Mitt Romney didn’t lose in Iowa and South Carolina because he’s a moderate. It wasn’t his tenure and success at Bain Capitol, or his reluctance to disclose his taxes that did him in.  And it wasn’t Gingrich’s skill at the debates either. He lost because he’s a Mormon, and most of the ultra-right-wing evangelical Christian bigots in those two states simply will not bring themselves to vote for a Mormon, even if it means Obama will be re-elected president.
A Mormon trying to pander himself to those types as someone he’s not is going to lose their vote and that is what happened in those Bible thumping states. If he would only assert that his conservative moderation is what’s necessary to win the general election, and start to paint Gingrich and Santorum as the statist political extremists they are, he’d revive his candidacy in my opinion.
But when it comes to the ideal of moderation in politics as opposed to extremism, Ron Paul is clearly the winner hands down. Of the remaining candidates, Romney comes in second by comparison, even though the blood thirsty ultra-right-wingers of the Republican Party call Paul’s politics extreme.
To that nonsense, I can only say:
Since when is the concept of liberty extreme?

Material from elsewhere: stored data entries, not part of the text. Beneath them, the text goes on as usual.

{"formula": "interstitial O in amorphous In-Ga-Zn oxide (In:Ga:Zn = 1:1:2)", "case": "charge -2, as an oxide ion, with O bonded to Ga at 1.96 Å, Zn at 1.96 Å, In at 2.10 Å, Zn at 2.37 Å", "xc": "r²SCAN", "remark": "a learned potential made the glass", "highest local vibrational mode frequency of the defect (harmonic, frozen host) [cm^-1]": 546, "net atomic charge of that O from Bader analysis [e]": -1.30}
{"formula": "interstitial chlorine in low-density amorphous InGaZnO4 (5.53 g/cm³)", "case": "charge -1, as a chloride ion, with Cl bonded to Ga at 2.37 Å, Zn at 2.43 Å", "xc": "r²SCAN", "remark": "a learned potential made the glass", "highest local vibrational mode frequency of the defect (harmonic, frozen host) [cm^-1]": 268, "net atomic charge of that Cl from Bader analysis [e]": -0.64}
{"formula": "substitutional F on the O site in amorphous In-Ga-O (In:Ga = 3:1)", "case": "charge -1, as a fluoride ion, with two electrons trapped near it, with F bonded to In at 2.24 Å, In at 2.31 Å, In at 2.31 Å, In at 2.40 Å", "xc": "r²SCAN", "remark": "a learned potential made the glass; in a larger cell the conduction band may take its electrons", "highest local vibrational mode frequency of the defect (harmonic, frozen host) [cm^-1]": 318, "net atomic charge of that F from Bader analysis [e]": -0.82}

zincblende cadmium(II) sulfide, -1.2% (001) biaxial strain; Stillinger-Weber (force field); strain energy 2.734 meV atom⁻¹; half-trace of the in-plane stress tensor (compression negative) -1.494 GPa
quartz (silicon dioxide) (space group #152), +1% (0001) biaxial strain; GGA-PBE; strain energy 0.545 meV atom⁻¹; half-trace of the in-plane stress tensor (compression negative) 0.793 GPa
zincite (zinc(II) oxide), +3.6% (0001) biaxial strain; PET-MAD-S 1.6 (machine-learned potential); strain energy 20.04 meV atom⁻¹; half-trace of the in-plane stress tensor (compression negative) 7.228 GPa
NaAlSi (space group #129), +2% (001) biaxial strain; GGA-PBEsol; strain energy 5.194 meV atom⁻¹; half-trace of the in-plane stress tensor (compression negative) 1.965 GPa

DFT results

| crystal | system | functional | remark | adsorption energy (negative if bound) [eV] |
|---|---|---|---|---|
| AlMe3 adsorbed on amorphous SiO2 with 4.1 Si-CH3 per nm² | coverage 0.69 per nm², intact | RPBE-D3//r²SCAN+rVV10 | not checked against measurements; one small patch, and a learned potential made the glass; counts from the monomer, though the vapour can be largely dimers; at best metastable, as a reacted form is lower in r2SCAN+rVV10 | -0.68 |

Since when is the idea of sound money extreme?
Since when is the notion of thrift in government extreme?
Since when is advocacy for world peace extreme?
Since when is non-intervention; non-aggression; and non-violence extreme?
Since when is respect and tolerance for the rights of all extreme?
What’s wrong with moderate?


  1. When are those positions extreme? When they stand in the way of the ever growing power of the Federal government and the elitists who want to control it.

  2. Very well put. I have been wondering exactly about the same thing. Gingrich using "moderate" as a negative thing. Since when moderation is bad? The GOP succeeded long ago in turning "liberal" into a dirty word. Now even "moderate" is bad. What's next?